§ **What you will do**
According to the passage on bourgeois "democracy", with which party did Labour refuse to form a potential coalition in 2010?

§ **Given passage**
###
The slimy Labourite mountebanks gave up even attempting to “take power” understanding that their role is now to carry on a hollow pretence of opposition permanently, just to stretch out the parliamentary fraud a little bit longer.

So their opportunist careerism deliberately evaded “power” in 2010, despite the failure of the crisis-reeling ruling class to properly stitch up a clear election result - handing power over by refusing to form a potential coalition with the Liberals (who also burned their boats by propping up the Tories).

These post-Blairite mountebanks prefer the comfortable “opposition” role rather than being in charge, knowing that the breaking of the crisis would mean either bailing out the fatcats and bludgeoning the working class with “austerity” (Slump) measures - exposing their treachery forever, or seriously taking on the ruling class, which their bourgeois souls will never do.

So they remain passively propping up the “democracy” and “rule of law” game, the greatest trick the bourgeoisie has come up with to fool everyone just about all of the time, covering up the actual dictatorship rule of capital with the deluding pretence of the masses “getting a say” and therefore being able to steadily achieve social advances through “left gains”, “left pressure” and “the desire for peace”.

Its total gobshyte is also propped up by the cretinous fake-“left” of all shades, wriggling and squirming away from Lenin’s understanding that only complete class war to impose the rule of the working class by proletarian dictatorship can ever change anything.

But bourgeois “democracy” has been refined over centuries and is not a weapon the ruling class wants to throw away until absolutely necessary - even as the crisis pushed the world into the great upheavals and turmoils breaking out everywhere.

In the great 1930s Depression it even used it as the mechanism to impose direct fascist dictatorship as the legally elected Hitler did.

That is the pattern unfolding all over again – this time with the greatest power of all taking the lead in the US where Trump is using populist “democracy” pretences about the “will of the people” and “breaking with the old politics” to trample across democracy (ignoring glaring impeachment crimes), imposing bourgeois dictatorship more openly as the world heads for inter-imperialist war.

Contrary to the “Trump is withdrawing from war” peace idiocies of the revisionist Stalinists, he reflects the buildup of the greatest world conflict ever signalled by the massively escalated arms buildup he has carried through, and the America First trade war hostility against the whole world, particularly against rival imperialist Europe, as signalled by the acrimonious splits and turmoil in the London NATO meeting and the steady rearming of all the major powers.
###
§ **Data provided**
According to ML-r2SCAN meta-GGA, Ca3V10Cd4Pb3O38 (space group Cc) has an electron DOS mass mde of 2.8 m_e.

At the ML-r2SCAN meta-GGA level, Rb2RaGeSe3O11 (space group R-3) shows an electron DOS mass mde of 0.74 m_e.

At the ML-r2SCAN meta-GGA level, Cs6Y2Th2RhF22 (space group R3) shows an electron DOS mass mde of 15.1 m_e.

At the ML-r²SCAN+U level, SrGdCoMnO6 (space group P1) shows an electron DOS mass mde of 1.76 m_e.

According to ML-r²SCAN+U, LiMnGeO4 (space group C2/c) has an electron DOS mass mde of 4.1 m_e.

According to ML-r²SCAN+U, CuZnSO4 (space group Imma) has an electron DOS mass mde of 5.1 m_e.

According to ML-r2SCAN meta-GGA, RbNTe2O4F2 (space group P-1) has an electron DOS mass mde of 2.9 m_e.

At the ML-r²SCAN+rVV10 level, La8Sn2Se7S7 (space group Pmmm) shows an electron DOS mass mde of 1.10 m_e.

According to ML-r²SCAN+rVV10, C5H8BF3Se2 (space group P21/m) has an electron DOS mass mde of 4.7 m_e.

According to ML-r²SCAN+rVV10, C14H42CaN4O16 (space group C2) has an electron DOS mass mde of 6.9 m_e.

According to ML-r²SCAN+rVV10, CaCd7Te16 (space group R-3) has an electron DOS mass mde of 1.58 m_e.

According to ML-r2SCAN meta-GGA, NbAg3Pd2F14 (space group P-1) has an electron DOS mass mde of 8.3 m_e.

According to ML-r2SCAN meta-GGA, Sr4HgSn2 (space group R-3m) has an electron DOS mass mde of 1.08 m_e.

According to ML-r²SCAN+rVV10, N6H6BBrO2 (space group P21/c) has an electron DOS mass mde of 5.3 m_e.

According to ML-r²SCAN+rVV10, B23H30O9 (space group P1) has an electron DOS mass mde of 6.9 m_e.

According to ML-r²SCAN+U, Tl3NaF6 (space group R-3m) has an electron DOS mass mde of 2.32 m_e.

a-SiLuAlON (31.4 at.% Si, 5.1 at.% Lu, 2.8 at.% Al, 32.8 at.% O and 27.9 at.% N)
functional: ML-r²SCAN with HSE06's shift
remark: a learned potential made the glass; this method failed a lab check
estimated E_Tauc: 4.94 eV

Sc5Sb3(011) surface (space group Pnma, No. 62)
functional: ML-r2SCAN
WF: 3.51 eV

BaMg2BiSb(11-20) surface (space group P3m1, No. 156), from the bulk band edges
functional: ML-HSE06
IP: 4.09 eV

Hf11Al10Zn3Ag (space group P-3m1, No. 164)
functional: ML-r2SCAN
ω_p: 2.48 eV

RbNa2AlH6 (space group R3, No. 146)
functional: ML-r2SCAN
electron effective mass m*: 0.49 m₀

MnFeV2O8 (space group P1, No. 1), at 300 K
functional: ML-r²SCAN+U
lattice contribution to thermal conductivity in the isotopically pure limit: 4.1 W/(m K)

SrCa2Al11As4Rh4 (space group P4/mmm, No. 123)
functional: ML-r2SCAN
ΔE_f: -0.83 eV per atom

Sr5Zn2Cu2Se2O7 (space group P1, No. 1)
functional: ML-r²SCAN and PBEsol+U
static relative permittivity: 16.4

tetragonal TiSb2 (112)/yellow TlI (010) contact
functional: ML-r²SCAN+rVV10 with HSE06 band edges
remark: this method failed a lab check
Schottky barrier Φ_n: 0.79 eV

YCuO2 (space group P63/mmc, No. 194)
functional: ML-PBEsol
remark: without LO-TO splitting
highest optical phonon frequency at Γ: 719 cm⁻¹

WIn2N4(0001) surface (space group R3m, No. 160)
functional: ML-r²SCAN+rVV10
specific surface energy: 0.88 J/m^2

GaAsSb (Sb content 62.5%)/GaAsP (P content 37.5%), strained to GaAs0.375Sb0.625 (001)
functional: ML-HSE06+SOC
remark: this method failed a lab check
VBO (GaAs0.375Sb0.625 − GaAs0.625P0.375): 0.30 eV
Neural-network predictions (not calculations)

[ML-DFT-r2SCAN] Mn3Ni6Pt2(211) slab (space group Im-3m): work function φ = 4.45 eV
[ML-DFT-r2SCAN] ordered Ba0.5Ca1.5Hf4Sc3Ag (space group Cm): formation energy from the elements = 0.03 eV atom⁻¹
###
§ **Exercise solution**
The Liberals.